Charting a voyage of nearly two thousand nautical miles from the Sunda Strait to Hong Kong
By LE SAGE, P. , 1734
£87,000
BUY

Carte depuis la fin du Detroit de la Sonde jusqu'a la fin D'Etroit de Banca faitte en l'anne 1734 – [Singapore Strait] – [South China Sea].

Asia Southeast Asia
  • Author: LE SAGE, P.
  • Publication place: [Probably Lorient
  • Publisher: La Compagnie perpétuelle des Indes]
  • Publication date: 1734.
  • Physical description: Three manuscript charts, on two different scales, but adjoining, pen and red and black ink with colour wash, on paper, laid down on blue linen, signed within the title cartouche (lower sheet only) on a paper overlay upper right.
  • Dimensions: 1100 by 680mm. (43.25 by 26.75 inches), each sheet
  • Inventory reference: 17525

Notes

A magnificent series of manuscript charts plotting a continuous route, of nearly two thousand nautical miles, for the voyage of Captain Louis Dryas in the French East Indiaman, ‘La Paix’, from the northeastern exit of the Sunda Strait to the estuary of the Pearl River in China: “Route du Vaisseau la Compagnie de Indes Paix Capitaine Monsieur Louis Dryas allant en Chine en 1733”.
Possibly a private commission, perhaps to commemorate one of the earliest voyages undertaken by the La Compagnie perpétuelle des Indes, according to new regulations that came into effect in September of 1733. These clearly defined the use of company vessels according to their destination, reserving voyages to China for the company’s largest vessels. Larger ships meant larger cargoes, and so greater financial reward. Many of these larger vessels had, until recently, been warships employed in the War of Polish Succession, which had ended with the “Pacte de Famille”, between France and Spain in February of 1733. The name of the vessel, La Paix, is undoubtedly significant.
The first, and most southern, sheet has all the hallmarks of grand
design.

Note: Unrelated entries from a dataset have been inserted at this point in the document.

DFT results

adsorbed NH on bare Cu(111), molecularly adsorbed at 1.14 per nm²
functional: rev-vdW-DF2
remark: the same calculation in r2SCAN+rVV10 missed its lab check
adsorbate binding energy E_b (more negative = stronger binding): -3.90 eV

B-niobia (#15), P-on-O substitution (PO), 4e position, CN = 2 (Nb), average neighbour distance 1.93 Å
functional: r²SCAN
d_NN(P–O) at q = +7: 1.51 Å
off-centre displacement of the P atom at charge +7: 2.30 Å
d_NN(P–O) at q = +5: 1.59 Å
off-centre displacement of the P atom at charge +5: 1.89 Å
d_NN(P–O) at q = +4: 1.59 Å
off-centre displacement of the P atom at charge +4: 1.91 Å

reaction W(Cp)* → W* + (Cp)* on W(110)
functional: harmonic transition-state theory on rev-vdW-DF2
remark: this method missed its lab check on barriers; no saddle, and the path may rise further
200 °C forward rate constant, log10(k/s⁻¹): 11.3
300 °C forward rate constant, log10(k/s⁻¹): 11.3
400 °C forward rate constant, log10(k/s⁻¹): 11.3
log10 of the reverse rate constant in s⁻¹ at 300 °C, per site at unit coverages: 11.0

Si at the coincidence interface of Mo(110) with Si-terminated 3C-SiC(111), Γ = 1/0.84 atoms/nm², 6:5 interface supercell, twisted by 19.5°, SiC lattice strained 2.3% and 0.2%
functional: GGA-PBEsol
remark: the same calculation in r2SCAN missed its lab check; an idealized interface, with no sites tried inside the SiC
change in Griffith work of interfacial separation per solute atom (Rice-Wang, negative if embrittling), solute on the molybdenum fracture surface: -0.98 eV

AlN(10-10) with NH₂ and H coadsorbed one per site on all first-layer Al and N atoms respectively, gain peak (mostly the N-H stretch of hydrogen-bonded NH bonded to three Al) in the infrared difference spectrum (after less before, reacting groups only, field normal to the surface, 20 cm-1 line width) of the step N-H* + SiMe3(NMe2) → N-SiMe3* + HNMe2, lateral cell size 0.9 nm²
functional: r2SCAN+rVV10
remark: the product may have lower forms
harmonic vibrational frequency: 3225 cm-1

NH₃(ads) layer on MoSi₂(110) (tetragonal phase, Mo/Si-term.), simulation cell of 1.25 nm² in the surface plane
functional: rev-vdW-DF2
remark: not checked against measurements; the program warned about an electronic state
average adsorption energy per adsorbate at a coverage of 5.6 nm⁻² (negative if bound): -0.89 eV

TiN (Fm-3m), under a constant hydrostatic tension of 2 GPa, in tension along [111], other stresses relaxed, stress and strain counted from the hydrostatic state
functional: r²SCAN
remark: past the first instability in r2SCAN
true axial stress σ_t under 45% tensile strain: 108.7 GPa
true axial stress σ_t under 47.5% tensile strain: 107.0 GPa

bare Ru(0001), Al atom (bonded to 3 C, and to 3 Ru of the surface) of intact adsorbed AlMe3, coverage 0.99 per nm²
functional: r2SCAN on r2SCAN+rVV10 geometries
remark: at best metastable, as a reacted form is lower
ground-state q_Bader(Al): 2.23 e
Bader atomic charge q(Al) in the core-hole final state, hole charge counted: 1.76 e
increase in the adsorbate's Bader electron population with the core hole (an overestimate of the charge transfer): 1.16

In-Ga-Zn oxide (amorphous, 1:4:1 metal atomic ratio), O atom (bonded to 3 Ga; 2.94 Å from the defect) at an O vacancy (charge +2; the missing O was bonded to 1 In and 2 Ga; nearest metals In at 2.2 Å, Ga at 2.7 Å, Ga at 2.8 Å, In at 3.3 Å and Ga at 3.5 Å)
functional: LAK on r2SCAN geometries
remark: such values missed their lab check; a learned potential made the glass
¹⁷O C_Q: 5.54 MHz

Cl-terminated Si₀.₅Ge₀.₅(100)-(2×1) (one Cl per dimer atom), reaction Ge2H6 → GeH2(GeH3)* + H*, cell footprint 1.22 nm², gas pressure set to 10 Pa
functional: transition-state theory on HSE06-D3(BJ)//r2SCAN+rVV10
remark: r2SCAN+rVV10 missed its lab check on sticking probabilities; a lower, reacted state exists; one random arrangement of the alloy; with estimated vibrations
decadic logarithm of the rate coefficient in s⁻¹ for reaction out of the adsorbed state at 250 °C: -4.0

glassy InGaZnO₄, O atom (bonded to 2 Ga and 1 Zn; 3.84 Å from the defect) at an O vacancy holding two H (charge +2; as one H on metal and a hydroxyl; the missing O was bonded to 2 Ga and 1 Zn; nearest metals Ga at 1.8 Å, Ga at 1.9 Å, Zn at 2.5 Å, Zn at 3.9 Å and Ga at 3.9 Å)
functional: r²SCAN
remark: such values missed their lab check; a learned potential made the glass
¹⁷O C_Q: 4.59 MHz
η_Q: 0.87

gas-phase dissociative electron attachment e⁻ + TaCpCl4 → TaCpCl3⁻ + Cl
functional: PBE0-D3(BJ)//ωB97X-D3(BJ)
remark: not checked against measurements; a ground state's spin is unsure
0 K thermochemical limit for the reaction: 1.92 eV

non-bridging O bonded to one Hf near the a-HfO₂/1L WS₂ interface, 1.4 Å into the amorphous HfO2 from interface 1, total charge 0, reaction: O-H + H′2 → O-H′ + HH′
functional: r2SCAN+rVV10
remark: one path at one site in one model; not checked against measurements
E_rel of the initial state (ref. charge-neutral passivated site alone and free H₂): -0.04 eV
final-state energy relative to the isolated neutral passivated site and gas-phase H₂: 0.03 eV

germanium (#227), ordered Sn-for-Ge substitution (1 per 2 Ge sites), GeSn (F-43m), uncharged cell, stretched in the [111] direction with all other strains free to relax
functional: r²SCAN
d(Ge–Sn) of the most stretched bond at tensile strain ε = 12.5%: 2.897 Å
d(Ge–Sn) of the most stretched bond at tensile strain ε = 15%: 2.963 Å
d(Ge–Sn) of the most stretched bond at tensile strain ε = 17.5%: 3.031 Å
d(Ge–Sn) of the most stretched bond at tensile strain ε = 20%: 3.106 Å
d(Ge–Sn) of the most stretched bond at tensile strain ε = 22.5%: 3.184 Å

4H-carborundum (#186), O–vacancy complex (OC–VSi), 4H polytype, charge +1, spin 3/2, on the hexagonal site of C and the quasi-cubic site of Si, about Cs symmetry, nucleus: Si with 4 C at 1.85 to 1.89 Å, 1.85 Å from the atom with the most spin, mean of 4 alike
functional: PBEsol on HSE06 geometries
remark: a state with opposed spins is lower; not HSE06's ground state; the isotropic part lacks core polarization
²⁹Si isotropic hf coupling (A_xx + A_yy + A_zz)/3: 8.02 MHz
axial component b of the ²⁹Si hyperfine tensor (A∥ = a + 2b): 0.17 MHz

isolated P⁰–Sc⁰ atom pair, lowest state identified, atoms colliding head-on, vs. initial relative kinetic energy
functional: scalar-relativistic ωB97M-V
remark: not checked against measurements
minimum approach distance at an energy of 1000 eV: 0.444 Å
minimum approach distance at an energy of 3000 eV: 0.2879 Å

It is drawn on a very large scale, “Echelles des Lieux Francois a 20 au degrees”, has an unfinished but very decorative title-cartouche, two large decorative compass roses, and the port of Batavia on the north coast of Java is drawn in some detail. It extends from the northern-most exit of the Sunda Strait to the entrance, to the western tip of Bangka island and Palembang in Sumatra. Depth soundings are given throughout.
The untitled middle sheet, while drawn on the same scale, is altogether less decorative, perhaps indicating a waning of funds for the cartographer. Nevertheless, the chart shows clearly and accurately the islands of the Singapore Strait, including the (unnamed) island of Singapore, and the east coast of Malaysia, as far north as Tioman Island.
The northernmost sheet, also untitled, is drawn on a much smaller scale, continues the voyage to the South China Sea, and includes the coastlines of Malaysia, Cambodia, Vietnam, Hainan, to the coast of mainland China beyond Hong Kong, where the voyage ends. Annotations, possibly in the hand of Captain Dryas himself, indicate where ‘La Paix’ was made to remain at “anchorage” at “Pto Caby”, and the “Embouchure dela Riviere de Canton”. The geography of the islands in the estuary is still a bit muddled, with present-day Hong Kong Island appearing as “I Lantoa”, opposite the mainland labeled as “Boca Lantao”. Macao appears as a distinct island. Nevertheless, Sage’s map precedes the publication of Jean-Baptiste Bourguignon D’Anville’s ‘Carte particuliere de l’entrée de Canton’, which attempts to accurately chart the islands of the Pearl River estuary, by a year; and Jacques Nicholas Bellin’s by fifteen.
The north coast of Borneo appears in some detail, and the westernmost coasts of Luzon and Mindanao in the Philippines, but Manila is just off the chart.
The French East India Company – Compagnie des Indes – had several iterations after its founding in 1664. The second company, La Compagnie perpétuelle des Indes, fell victim to the ambitions of the infamous financier John Law, and so it struggled during the 1720s, and few French expeditions to China were commissioned. However, during the 1730s about two Compagnie voyages were achieved a year, until 1745, when the war of the Austrian Succession, and then the Seven Years War, caused a hiatus in trading relations.